Coakley told JNS.org she has found “a significant number” of rank-and-file Massachusetts Democrats who support her position. Yet Rob Leikind, New England regional director of the American Jewish Committee (AJC), who was involved in the effort against the resolution, told JNS.org that “opposition [to it] seemed strong,” and that he believes it would been defeated if it had been put to a full vote. He characterized critics of Israel within the state's Democratic contingent as “a vocal fringe.”
Steve Grossman, former chairman of the Democratic National Committee and the Massachusetts Democratic Party, told JNS.org that while support for Israel within the party remains strong overall, “there has been some increase and growth in voices and segments of the Democratic Party activist base” who are less friendly to Israel.
Grossman, who served as national president of AIPAC in the 1990s, said those elements in the party were galvanized by statements made by former President Barack Obama and former Secretary of State John Kerry that “placed an excessive burden” on Israel alone to resolve the Mideast conflict. Grossman said Coakley and her faction have shown little or no interest in “Palestinian incitement to violence and terrorism, such as naming buildings and football fields after terrorists.”
Controversy in California
Critics of Israel within the Democratic Party saw success at the California Democrats’ state convention in April. Party activists Estee Chandler and David Mandel, who are members of the anti-Zionist group Jewish Voice for Peace, brought about the adoption of a resolution accusing Israel of obstructing peace and “adopting anti-democratic measures.” The resolution also warned the Trump administration against pursuing a “one-sided policy” in support of Israel.

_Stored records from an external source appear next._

Relaxed structures from a DFT study of an adlayer of atomic Mo on Si-terminated Mo3Si(110)

They can include metastable forms and reference structures, such as a clean host or a free molecule. Learned potentials proposed many of the starting structures, and made any amorphous part.

A slab (68 Mo and 24 Si atoms), relaxed in rev-vdW-DF2 with the first 32 atoms held:
92
Lattice="11.9807 0 0 -3.9936 11.2955 0 0 0 22.5" pbc="T T F"
Si 5.99 0 6
Si 9.984 1.412 6
Si 1.997 2.824 6
Si 5.99 4.236 6
Si -1.997 5.648 6
Si 1.997 7.06 6
Si 5.99 8.472 6
Si -1.997 9.884 6
Mo 0.499 0.706 6.865
Mo 3.494 0.706 6.865
Mo -0.499 3.53 6.865
Mo 8.486 3.53 6.865
Mo 4.493 6.354 6.865
Mo 7.488 6.354 6.865
Mo 0.499 9.178 6.865
Mo 3.494 9.178 6.865
Mo 7.987 0.706 7.729
Mo 5.99 2.118 7.729
Mo 3.994 3.53 7.729
Mo 1.997 4.942 7.729
Mo 0 6.354 7.729
Mo -1.997 7.766 7.729
Mo 7.987 9.178 7.729
Mo 5.99 10.589 7.729
Mo 1.498 2.118 8.594
Mo 10.483 2.118 8.594
Mo 6.489 4.942 8.594
Mo 9.485 4.942 8.594
Mo 2.496 7.766 8.594
Mo 5.491 7.766 8.594
Mo -1.498 10.589 8.594
Mo 1.498 10.589 8.594
Si 0.014 0.011 9.434
Si 3.992 1.404 9.431
Si 7.999 2.841 9.431
Si -0.012 4.219 9.431
Si 3.995 5.656 9.431
Si 7.973 7.048 9.434
Si 0.004 8.48 9.434
Si 3.989 9.875 9.434
Mo 6.51 0.734 10.308
Mo 9.472 0.687 10.345
Mo 5.486 3.503 10.341
Mo 2.501 3.556 10.341
Mo 1.478 6.326 10.308
Mo -1.485 6.373 10.345
Mo -2.528 9.147 10.314
Mo 6.522 9.208 10.314
Mo 1.998 0.729 11.155
Mo -0.012 2.114 11.159
Mo 9.984 3.53 11.163
Mo 7.999 4.946 11.159
Mo 5.989 6.331 11.155
Mo 4.009 7.771 11.17
Mo 1.997 9.178 11.175
Mo -0.015 10.585 11.17
Mo 4.458 2.084 12.033
Mo 3.529 4.976 12.033
Mo -0.466 7.795 12.044
Mo 4.46 10.56 12.044
Mo 7.531 2.171 12.057
Mo 0.456 4.888 12.057
Mo 8.452 7.691 12.076
Mo 7.522 10.665 12.076
Si 2.02 7.071 12.836
Si 6.007 8.46 12.829
Si -2.013 9.895 12.829
Si 1.974 11.284 12.836
Si 10.01 1.454 12.973
Si 1.971 2.796 12.967
Si 6.016 4.264 12.967
Si 9.958 5.605 12.973
Mo -0.534 3.443 13.746
Mo 8.521 3.617 13.746
Mo 3.413 0.626 13.83
Mo 0.576 0.806 13.834
Mo 7.411 6.254 13.835
Mo 4.574 6.433 13.83
Mo 3.457 9.148 13.906
Mo 0.536 9.208 13.906
Mo 3.993 3.53 14.449
Mo -1.961 7.782 14.438
Mo 5.955 10.573 14.438
Mo 7.968 0.66 14.456
Mo 5.916 2.051 14.458
Mo 2.071 5.008 14.458
Mo 0.019 6.399 14.456
Mo 7.987 9.178 14.499
Mo 2.453 7.515 15.34
Mo 5.588 8.009 15.306
Mo -1.594 10.346 15.306
Mo 1.541 10.841 15.34

A slab (68 Mo and 24 Si atoms), relaxed in rev-vdW-DF2 with the first 32 atoms held:
92
Lattice="11.9807 0 0 -3.9936 11.2955 0 0 0 22.5" pbc="T T F"
Si 5.99 0 6
Si 9.984 1.412 6
Si 1.997 2.824 6
Si 5.99 4.236 6
Si -1.997 5.648 6
Si 1.997 7.06 6
Si 5.99 8.472 6
Si -1.997 9.884 6
Mo 0.499 0.706 6.865
Mo 3.494 0.706 6.865
Mo -0.499 3.53 6.865
Mo 8.486 3.53 6.865
Mo 4.493 6.354 6.865
Mo 7.488 6.354 6.865
Mo 0.499 9.178 6.865
Mo 3.494 9.178 6.865
Mo 7.987 0.706 7.729
Mo 5.99 2.118 7.729
Mo 3.994 3.53 7.729
Mo 1.997 4.942 7.729
Mo 0 6.354 7.729
Mo -1.997 7.766 7.729
Mo 7.987 9.178 7.729
Mo 5.99 10.589 7.729
Mo 1.498 2.118 8.594
Mo 10.483 2.118 8.594
Mo 6.489 4.942 8.594
Mo 9.485 4.942 8.594
Mo 2.496 7.766 8.594
Mo 5.491 7.766 8.594
Mo -1.498 10.589 8.594
Mo 1.498 10.589 8.594
Si 0.007 0.018 9.435
Si 3.989 1.399 9.427
Si 8.002 2.836 9.435
Si -0.006 4.227 9.437
Si 4 5.654 9.433
Si 7.977 7.051 9.427
Si 0.004 8.48 9.433
Si 3.991 9.88 9.442
Mo 6.513 0.741 10.308
Mo 5.477 3.489 10.314
Mo 2.508 3.552 10.344
Mo 1.489 6.342 10.331
Mo -1.481 6.373 10.344
Mo -2.53 9.151 10.315
Mo 6.515 9.212 10.308
Mo 9.471 0.687 10.358
Mo 1.997 0.72 11.151
Mo -0.003 2.12 11.163
Mo 9.987 3.528 11.163
Mo 8 4.947 11.151
Mo 5.997 6.349 11.168
Mo 3.997 7.767 11.157
Mo 1.997 9.181 11.157
Mo -0.006 10.594 11.168
Mo 4.45 2.083 12.046
Mo 0.471 4.902 12.042
Mo 3.499 5.001 12.032
Mo 8.467 7.714 12.046
Mo -0.445 7.79 12.032
Mo 7.545 2.17 12.072
Mo 4.449 10.527 12.078
Mo 7.518 10.661 12.072
Si 5.992 4.233 12.826
Si 5.98 8.465 12.831
Si -2 9.884 12.826
Si 1.994 11.284 12.831
Si 10.018 1.46 13.012
Si 1.965 2.791 12.971
Si 9.964 5.607 12.971
Si 2.059 7.148 12.984
Mo -0.539 3.474 13.743
Mo 3.4 0.607 13.818
Mo 0.553 0.787 13.818
Mo 8.546 3.607 13.818
Mo 7.426 6.232 13.818
Mo 4.541 6.46 13.838
Mo 0.584 9.259 13.838
Mo 3.465 9.137 13.983
Mo 4.012 3.609 14.447
Mo 2.003 4.97 14.428
Mo 0.024 6.369 14.428
Mo -1.929 7.81 14.447
Mo 7.978 0.655 14.459
Mo 5.959 2.083 14.457
Mo 7.965 9.137 14.457
Mo 5.946 10.564 14.459
Mo 6.257 4.795 15.301
Mo 5.752 7.87 15.322
Mo -1.558 10.322 15.301
Mo 1.509 10.87 15.322

A slab (68 Mo and 24 Si atoms), relaxed in rev-vdW-DF2 with the first 32 atoms held:
92
Lattice="11.9807 0 0 -3.9936 11.2955 0 0 0 22.5" pbc="T T F"
Si 5.99 0 6
Si 9.984 1.412 6
Si 1.997 2.824 6
Si 5.99 4.236 6
Si -1.997 5.648 6
Si 1.997 7.06 6
Si 5.99 8.472 6
Si -1.997 9.884 6
Mo 0.499 0.706 6.865
Mo 3.494 0.706 6.865
Mo -0.499 3.53 6.865
Mo 8.486 3.53 6.865
Mo 4.493 6.354 6.865
Mo 7.488 6.354 6.865
Mo 0.499 9.178 6.865
Mo 3.494 9.178 6.865
Mo 7.987 0.706 7.729
Mo 5.99 2.118 7.729
Mo 3.994 3.53 7.729
Mo 1.997 4.942 7.729
Mo 0 6.354 7.729
Mo -1.997 7.766 7.729
Mo 7.987 9.178 7.729
Mo 5.99 10.589 7.729
Mo 1.498 2.118 8.594
Mo 10.483 2.118 8.594
Mo 6.489 4.942 8.594
Mo 9.485 4.942 8.594
Mo 2.496 7.766 8.594
Mo 5.491 7.766 8.594
Mo -1.498 10.589 8.594
Mo 1.498 10.589 8.594
Si 0.006 0.007 9.437
Si 3.983 1.402 9.429
Si 7.997 2.834 9.429
Si -0.006 4.228 9.437
Si 4 5.655 9.437
Si 7.977 7.049 9.429
Si 0.01 8.481 9.429
Si 3.988 9.876 9.436
Mo 6.514 0.741 10.315
Mo 9.474 0.684 10.341
Mo 5.467 3.494 10.316
Mo 2.507 3.551 10.341
Mo 1.487 6.332 10.341
Mo -1.473 6.388 10.316
Mo -2.52 9.142 10.316
Mo 6.5 9.198 10.341
Mo 1.999 0.712 11.156
Mo 0 2.117 11.151
Mo 9.982 3.522 11.156
Mo 7.988 4.941 11.166
Mo 5.993 6.36 11.156
Mo 3.994 7.765 11.151
Mo 1.995 9.17 11.156
Mo 0 10.589 11.166
Mo 4.445 2.083 12.051
Mo 7.536 2.151 12.05
Mo 0.472 4.876 12.061
Mo 3.522 5.006 12.061
Mo 8.439 7.731 12.051
Mo -0.451 7.799 12.051
Mo 4.466 10.524 12.061
Mo 7.516 10.654 12.061
Si 5.992 4.25 12.827
Si 9.983 5.631 12.826
Si -1.995 9.898 12.826
Si 1.995 11.279 12.827
Si 10.016 1.451 12.973
Si 1.966 2.783 12.973
Si 2.028 7.098 12.973
Si 5.96 8.431 12.973
Mo 3.41 0.611 13.834
Mo 0.526 0.811 13.829
Mo -0.525 3.423 13.828
Mo 8.571 3.622 13.833
Mo 7.404 6.259 13.834
Mo 4.518 6.459 13.828
Mo 3.47 9.07 13.827
Mo 0.585 9.27 13.834
Mo 5.991 2.116 14.433
Mo -1.997 7.764 14.433
Mo 7.97 0.624 14.453
Mo 4.013 3.61 14.453
Mo 1.997 4.94 14.46
Mo -0.019 6.271 14.453
Mo 8.006 9.257 14.453
Mo 5.991 10.588 14.459
Mo 6.428 4.657 15.304
Mo 9.551 5.222 15.304
Mo -1.562 10.304 15.305
Mo 1.56 10.871 15.305

A slab (68 Mo and 24 Si atoms), relaxed in rev-vdW-DF2 with the first 32 atoms held:
92
Lattice="11.9807 0 0 -3.9936 11.2955 0 0 0 22.5" pbc="T T F"
Si 5.99 0 6
Si 9.984 1.412 6
Si 1.997 2.824 6
Si 5.99 4.236 6
Si -1.997 5.648 6
Si 1.997 7.06 6
Si 5.99 8.472 6
Si -1.997 9.884 6
Mo 0.499 0.706 6.865
Mo 3.494 0.706 6.865
Mo -0.499 3.53 6.865
Mo 8.486 3.53 6.865
Mo 4.493 6.354 6.865
Mo 7.488 6.354 6.865
Mo 0.499 9.178 6.865
Mo 3.494 9.178 6.865
Mo 7.987 0.706 7.729
Mo 5.99 2.118 7.729
Mo 3.994 3.53 7.729
Mo 1.997 4.942 7.729
Mo 0 6.354 7.729
Mo -1.997 7.766 7.729
Mo 7.987 9.178 7.729
Mo 5.99 10.589 7.729
Mo 1.498 2.118 8.594
Mo 10.483 2.118 8.594
Mo 6.489 4.942 8.594
Mo 9.485 4.942 8.594
Mo 2.496 7.766 8.594
Mo 5.491 7.766 8.594
Mo -1.498 10.589 8.594
Mo 1.498 10.589 8.594
Si 0.008 0.006 9.439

Matthew Kahn, director of the AJC’s San Francisco region, who communicated with party officials to oppose the resolution, said he is “pleased with the overall support for Israel among elected Democratic officials in California,” but that “contentiousness within the party as it relates to Israeli policies is a concern.”
Kahn added, “What began in the party as a difference of opinion regarding the Israeli-Palestinian conflict has morphed into a BDS debate that has the potential to go from anti-Zionist into anti-Semitic territory. We must be vigilant not to let the Democratic Party be influenced by the BDS movement.”
Recent polls seem to substantiate Kahn’s concerns. An April 2017 survey, conducted by Shibley Telhami and Stella Rouse of the University of Maryland, found 66 percent of Republicans nationwide believe the Trump administration’s policy should “lean toward Israel,” while only 15 percent of Democrats feel that way. A January 2017 poll by the Pew Research Center found that 74 percent of Republicans sympathize more with Israel than with the Palestinians, but just 33 percent of Democrats share that sentiment.
Rabbi Abraham Cooper, associate dean of the Simon Wiesenthal Center, said “these developments collectively are a challenge to Jewish Democrats and Jewish organizations, not to rely on past achievements, alliances or party platforms.”
Cooper, who has attended both Democratic and Republican national conventions and has worked with elected officials from both parties, told JNS.org, “The Jewish community will have to retool and redouble its efforts to maintain the historic bipartisan support for Israel. If we don’t, those with an opposing set of priorities, those who oppose Israel have already shown how effective they are becoming in impacting on our democratic system.”